A client recently emailed me that ‘121 meetings might be the sensible approach’ – we were strategizing about holding a press event in advance of a conference.
SMH (‘Shaking My Head’), I wanted to have a bit of fun so SCNR (‘Sorry, Could Not Resist’), I lobbed back a zinger that we should shoot for 122 meetings, figuring AFAICT (‘As Far As I Can Tell’), the client had inadvertently made a typo.
AWK (‘Awkward’). Brain freeze. He meant ‘1 to 1’.
I thought about adding a smiley along with the reply but TBH (‘To Be Honest’), if I see one more emoticon, FMCDH (‘From My Cold Dead Hands’)…you can fill in the rest here.
All of the aforementioned further elucidates what’s finally happened. Internet/text messaging slang has taken over the business world, for better or worse – so, to quote the Borg from Star Trek, ‘resistance is futile.’
AAR (‘At Any Rate’), I started wondering how certain Internet slang, acronyms and text messaging aphorisms have steadily crept into our daily lives. How did this happen?
FWIW (‘For What It’s Worth’), lots of theories abound but here’s a favorite – Harvard sociology professor Steven Shapin noted a few years ago that Internet slang is an interpretation of language that people have found necessary to create in order to confuse the “older” generation.
So, TTBOMK (‘To The Best of My Knowledge’), 2014 will result in even more abbreviated chunks of gibberish as it’s all about the quick and mobile Internet. In fact, Paul Gil, a Canadian project manager/certified computer instructor, came up with an extensive list of hot text/chat expressions being/will be used this year:
COO – Spawned in California, Gill says “COO is a stylish way of saying ‘Cool’ or ‘I definitely approve of this.” Probably created by someone with ADD who couldn’t wait to type in the ‘L’ before moving on to something else.
HMU – Hit Me Up. Used to say ‘contact me,’ ‘text me,’ ‘phone me.’ Gil says it’s a “modern shorthand way to invite a person to communicate with you further.”
IDC – Not the global market research firm but the acronym for ‘I Don’t Care,’
Gil says people use IDC when they’re trying to make a decision with a messaging friend and are open to multiple options.

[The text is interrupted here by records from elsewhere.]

Simulation summary

1. ReIr3Pt2 in P2/m: r²SCAN calculated density 21.86 g cm⁻³, energy above the convex hull of competing phases 62 meV per atom, E_coh per atom 6.78 eV atom⁻¹, DOS at the Fermi level 0.92 per eV per atom
2. HfMo7 in C2/m: r²SCAN calculated density 10.93 g cm⁻³, energy above the convex hull of competing phases 28 meV per atom, DOS at the Fermi level 0.45 per eV per atom
3. Nd3WO6(BO3) in P63: r²SCAN (remark: 4f levels left out) calculated E_gap 3.81 eV
4. TbYSb2 in P-3m1, (10-10) facet: r2SCAN+rVV10 surface energy 1.02 J/m^2
5. CsHf6Si6Sb4Te2 in I4/mmm: r2SCAN+rVV10 calculated E_gap 0.00 eV
6. La2Pd12P7 in P-6: r2SCAN+rVV10 ΔHf -0.77 eV atom⁻¹
7. PbSb2O6-type manganese antimonate, (0001) facet: r²SCAN surface energy 0.68 J/m^2
8. Pr2SiO4Te in Pbcm: r²SCAN (remark: 4f levels left out) calculated E_gap 2.49 eV
9. CoSc2SbI2 in R3m, spin-paired calculation: r2SCAN+rVV10 average volume per atom 26.9 Å³/atom
10. SrBr2 (strontium bromide) in Pa-3, (100) facet: r2SCAN+rVV10 surface energy 0.36 J/m^2
11. TiTa6MoP8 in Cmm2: PBEsol average volume per atom 15.2 Å³/atom
12. orthorhombic perovskite cesium lead chloride: HSE06 calculated smallest direct band-gap energy Eg,dir 3.13 eV, calculated SOC-corrected band gap 1.96 eV
13. Zr6RhGa in F4132: OFR2 net magnetization 0.00 μB per atom
14. LaOS in Cmce: the study of doping limits (r2SCAN, against HSE06's band edges) p-type pinning energy relative to the VBM -0.67 eV, E_CBM − E_pin for n-type doping 0.91 eV
15. Ti3B4 in Immm: PBEsol bulk modulus K 237 GPa
16. PbTiTeO6 in P312: r²SCAN shear modulus of elasticity 45 GPa, modulus of elasticity 117 GPa
17. Hf6TiN8 in Fm-3m: PBEsol ΔHf -1.84 eV atom⁻¹
18. La2CeYTi2O10 in Pm: r²SCAN (remark: the magnetic order is undecided) site magnetic moment (max.) 0.90 μ_B, volume magnetization μ0M 0.00 T
19. Mg2Al2Te2SeS2 in P-3m1: r2SCAN+rVV10 calculated density 3.74 g cm⁻³, energy above the convex hull of competing phases 12 meV per atom, E_coh per atom 3.91 eV atom⁻¹
20. CsNaLiSb in P21/m: r2SCAN+rVV10 ΔHf -0.62 eV atom⁻¹
21. CuMgZn8S9I in Pmc21: r2SCAN+rVV10 net magnetization 0.00 μB per atom
22. ZnIn2SiAs4 in I-4: r²SCAN calculated density 5.23 g cm⁻³, E_coh per atom 3.12 eV atom⁻¹
23. Ti6TaSnO in Pmn21, (011) facet: r²SCAN surface energy 2.05 J/m^2
24. Na2BiCu4O8 in I4/mmm: r²SCAN (remark: the magnetic order is undecided) site magnetic moment (max.) 0.47 μ_B, volume magnetization μ0M 0.06 T, magnitude of the spin polarisation of the Fermi-level density of states 90 %, ferromagnetic stabilization energy relative to the lowest competing magnetic order -21 meV per magnetic atom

And while not directly business-related, the following example illustrates just how far language has morphed into symbols and letters that would have even stumped Alan Turing.
BBC News recently asked readers to rewrite some classic texts in txt. Here’s one example from Alfred, Lord Tennyson:
0.5a leag 0.5 a leag
0.5a leag onwrd
All in T valy o Dth
Rd T 600
“^ T LB!
“Chrg 4Tgns” he sd
In2 T valy o Dth
Rd T 600
Half a league, half a league,
Half a league onward,
All in the valley of Death
Rode the six hundred.
“Forward the Light Brigade!
“Charge for the guns!” he said:
Into the valley of Death
Rode the six hundred
Keeping up with all the latest online/text lingo is a losing proposition these days as cyberspace/mobile verbiage seems to be expanding faster than the universe.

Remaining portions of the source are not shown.